Embedded Data Visualisation (Business Intelligence)
Most organisation these days are familiar with the common BI tools such as Power BI, Tableau, Qlik and more.
These tools are great for bringing multiple datasets together and providing insights into the relationship in the data. This can for example be exposure analysis, ESG reporting, performance and risk reporting, liquidity reporting… all combined together.
Work with vendors that can provide templated reports across multiple areas. Reports will never be a perfect fit to your stakeholder's specific requirements, but a template will help fast track the build of these reports.
Easy connectivity to data that is ‘ready to go’.
Sometimes, a consumers just want direct access to the data as they are using an external tool for their core tasks.
This can be the investment analyst (see persona above) or quant who is using Python, R, Matlab or similar tools to enrich the existing data set. In this case, you need to be able to provide an open but controlled and validated set of data.
Further, you can make the life a lot easier for the analyst by providing rich report views that contain extensive data sets from your master data records, fully controlled and managed with accurate time series. This helps eliminate the often-cumbersome tasks of building extensive star schemas in their external tools.
In other words, if the data is ‘ready to go’ you are likely to see more consumers access it and utilise it for their external tools.
Data extracts – built by the business
You will often have requirements where a consumer will need data extracts.
This can for example be for the purposes of sending data across to clients, or perhaps you are building an extract to integrate with a new performance analytics platform.
Providing an environment where business consumers can build and test these extracts without the need of technical skills will again increase the adoption of your platform.
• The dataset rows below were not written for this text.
According to ML-r2SCAN+U, tetragonal Mn3Si2O8 (I4/m) has a longitudinal sound speed of 7.26 km/s.
According to ML-r2SCAN meta-GGA, Fe46P44Ge10 glass (remark: a learned potential made the glass) has a mean bond length of 2.437 Å.
At the ML-r2SCAN meta-GGA level, monoclinic Sc6Te2S (C2/m) shows a transverse sound speed of 3.12 km/s.
According to ML-r2SCAN meta-GGA, PtNiGe3 (I4mm) has a permittivity at 633 nm (ε2) of 24.9.
At the ML-r2SCAN meta-GGA level, tetragonal Ir2VP (P4/mmm) shows a states at the Fermi level of 0.336 per eV per atom.
According to ML-r2SCAN+SOC, orthorhombic LuAl3O6 (Fddd) has a r2SCAN gap with the coupling of 4.95 eV.
At the ML-r2SCAN meta-GGA level, orthorhombic BiCO3 (Pna21) shows a vibrational free energy (50 K) of 92.1 meV/atom.
At the ML-r2SCAN meta-GGA level, monoclinic Eu16Mn3ZnO20 (C2/m) shows a magnetisation of 1.553 T.
At the ML-r2SCAN+rVV10 and r2SCAN level, tetragonal InSbS4 (P-42c) shows a strongest infrared line's intensity of 752 km/mol.
At the ML-r2SCAN meta-GGA level, tetragonal Ca2Cu2Sn (P-4m2) shows a lowest plasmon of 12.0 eV.
According to ML-r2SCAN+rVV10, orthorhombic BaCdS2 (Pnma) (at T = 300 K) has a frequency below which heat is carried (90%) of 138 cm-1.
At the ML-r2SCAN meta-GGA level, tetragonal Ga4Pt5In (P4/mmm) shows a colour CIELAB (L*) of 77.8.
At the ML-r2SCAN+rVV10 level, Al3Sc (111) deposited on rutile-structured SiO2 (100) (remark: this method failed a lab check) shows a work of adhesion (at most twice the metal's surface energy) of 0.342 J/m².
According to ML-r2SCAN meta-GGA, AlTi2TaN4 (P63/mmc) has a sunlight absorbed by an opaque piece of 42.7 %.
At the ML-r2SCAN meta-GGA level, monoclinic Sb3O4F (P21/c) shows a vibrational free energy (100 K) of 50.8 meV/atom.
At the ML-r2SCAN and HSE06 level, monoclinic Ag2GeF6 (silver hexafluorogermanate) (C2/m) shows a highest polar longitudinal frequency of 654 cm-1.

# Surrogate-model predictions for possibly hypothetical materials (not calculations)

La9Mg14ZrCu7Pt6 (space group Pm, #6) was studied in ML-r2SCAN, where its incompressibility equals 63 GPa.

AuWO4 (space group P21/m) was studied in ML-r2SCAN+U, where its incompressibility equals 64 GPa.

Rh2PdPt3 (space group P4/mmm, #123) was studied in ML-r2SCAN, where its incompressibility equals 247 GPa.

Ta2BeSiTe4 (space group I-42m, #121) was studied in ML-r2SCAN+rVV10, where its incompressibility equals 62 GPa.

Ir4BeZn2Ga (space group P4/mmm) was studied in ML-r2SCAN, where its incompressibility equals 245 GPa.

Within ML-r2SCAN, Mn6Fe2Ge3Pd3 (space group P2, #3) is found to have an incompressibility of 117 GPa.

Within ML-r2SCAN, Sc4Al3As (space group Pmm2, #25) is found to have an incompressibility of 80 GPa.

ScNbSe (space group P4/nmm) was studied in ML-r2SCAN+rVV10, where its incompressibility equals 101 GPa.

Within ML-r2SCAN, C8H8O3S (space group Cm, #8) is found to have an incompressibility of 11.3 GPa.

Within ML-r2SCAN, Hf12PbGe4C6Bi (space group P3m1, #156) is found to have an incompressibility of 145 GPa.

MnIr3Al2 (space group P-3m1, #164) was studied in ML-r2SCAN, where its incompressibility equals 245 GPa.

Within ML-r2SCAN+rVV10, C5H12MgN2O9 (space group P-1) is found to have an incompressibility of 26.2 GPa.

LuAlZn10Pd4 (space group Pbam, #55) was studied in ML-r2SCAN, where its incompressibility equals 120 GPa.

Within ML-r2SCAN, CaIrO4 (space group P21) is found to have an incompressibility of 123 GPa.

Within ML-r2SCAN, Y2Ni4GaSb3 (space group Cmce, #64) is found to have an incompressibility of 115 GPa.

LaPdS2 (space group P4/nmm, #129) was studied in ML-r2SCAN+rVV10, where its incompressibility equals 93 GPa.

Task: estimate the ML-r²SCAN result for the PdGe/6H-SiC (0001) contact.
Answer: interfacial energy γ 1.6 J/m²

Q: What does an ML model of a dielectric-dependent hybrid with spin–orbit coupling give for YScO3/PbZr0.25Ti0.75O3 on PbHfO3(001) (remark: this method failed a lab check)?
A: The valence band discontinuity ΔEv (positive if higher in YScO3) is -0.9 eV.

Task: estimate the ML model of a dielectric-dependent hybrid with spin–orbit coupling result for PbTiO3/NaNbO3 on GdScO3(001) (remark: this method failed a lab check).
Answer: valence band discontinuity ΔEv (positive if higher in PbTiO3) 1.1 eV

Q: What does ML-r²SCAN give for LiNiO (space group I4/mmm)?
A: The κL (avg., isotopically pure, 300 K, r2SCAN-BTE) is 13 W/mK.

# Properties predicted by machine learning (not calculations)

formula  space group  method  result
Ga₂Ge₂O₇  C2/m, #12  an ML model of a calculation of effective masses (r2SCAN on HSE06's structure, without spin-orbit coupling)  average hole effective mass 3.5 m_e
TiBiAgO₄  P2/c, #13  ML-r2SCAN+rVV10, without spin-orbit coupling, averaged at 300 K, over all directions  average hole effective mass 2.57 m_e
RaSe₂O₅  P2₁/c, #14  ML-r2SCAN  hole mass 6.4 m_e
PdBa₄P₂  I-42d, #122  ML-r2SCAN+rVV10  hole mass 0.88 m_e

| Compound | Symmetry | Functional | Remark | Highest zone-center phonon [cm⁻¹] |
|---|---|---|---|---|
| BiAgSe | P213, #198 | ML-DFT-r2SCAN | without LO-TO splitting | 153 |
| Mg7Al7In2Se8 | P21/m, #11 | ML-r²SCAN+rVV10 | without LO-TO splitting | 388 |
| Zr4C3N | Pm-3m, #221 | ML-r²SCAN+U | without LO-TO splitting | 585 |
| SnTe2F12 | Pnnm, #58 | ML-DFT-r2SCAN | without LO-TO splitting | 678 |
| LaScTi2O7 | P21, #4 | ML-DFT-r2SCAN | without LO-TO splitting | 816 |
| CsRbAl6O4N4 | C222 | ML-r²SCAN+rVV10 | without LO-TO splitting | 922 |
| Rb2HgO2 | P4/nnc, #126 | ML-DFT-r2SCAN | without LO-TO splitting | 618 |
| Mn2IF3 | C2221, #20 | ML-DFT-r2SCAN | without LO-TO splitting | 399 |
| Zr7TiNb8Te24N8 | P1, #1 | ML-DFT-HSE06 | without LO-TO splitting | 774 |
| ZnSrGe2N4 | I-4, #82 | ML-DFT-r2SCAN | without LO-TO splitting | 786 |
| Li4H8Cl2GeOs2 | C2/c | ML-r²SCAN+rVV10 | without LO-TO splitting | 2265 |
| Fe4Cu10P2O25 | C2 | ML-r²SCAN+U | without LO-TO splitting | 936 |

Estimates, from a fitted model

For each compound: ML-estimated ε_∞; ML-estimated energy gap [electron-volts]; ML-estimated bulk modulus [GPa]
Pb0.98Sn0.02I2: 7.1 2.46 15.1
CsErV12Si3S26: 9.0 0.53 73
EuInO3: 4.43 3.16 167
Ca9Ti3N10: 5.6 2.21 93
CdY2O4: 3.74 4.18 138
Rb3GaBr6: 2.78 3.81 13.0
Al1.6Ga0.4O3: 3.10 7.46 220
V2CuS5 [Pmmn]: 14.2 0.38 74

Learned estimates of DFT results for possibly hypothetical materials (not simulated directly).

ML-r2SCAN gives orthorhombic ScCo2B4 (space group Immm, No. 71) a states at the Fermi level of 0.340 per eV per atom. ML-r2SCAN predicts that orthorhombic Li4Zr3Cu3Pt3Rh5 (space group Cmcm, No. 63) has a states at the Fermi level of 0.458 per eV per atom. ML-r2SCAN predicts that orthorhombic Mn4V11Ga5 (space group Pmn21, No. 31) has a states at the Fermi level of 0.672 per eV per atom. ML-r2SCAN predicts that rhombohedral BaCo12Ta6 (space group R-3m, No. 166) has a states at the Fermi level of 0.75 per eV per atom.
A fitted model's guesses for materials that may not exist (not first-principles results).

According to ML-r²SCAN+rVV10, BaBi4Se7 (P-3m1) has a hole mass of 0.71 m0.
At the ML-r²SCAN+rVV10 level, Si12H16F4O4 (P-1, No. 2) shows a hole mass of 1.78 m0.
At the ML-r²SCAN+rVV10 level, KSbSe2 (I4mm) shows a hole mass of 0.35 m0.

Hint: Make sure this functionality is tightly controlled and governed by your data team with proper user access and authorisation given to the business teams. You don't want to end up with an environment containing hundreds of various data extracts built randomly across the business.
Summary
Data platforms should automate the task of investment data management, and then empower consumers with easy access to the data (answers) they are looking for on a day-to-day basis.
If you make it easy for your consumers to self-serve on their data requirements to suit their specific needs according to their personas, you are far more likely to increase the adoption.
In short, make it easy for the business to do… well, business. And you will find consumers will come to your data platform.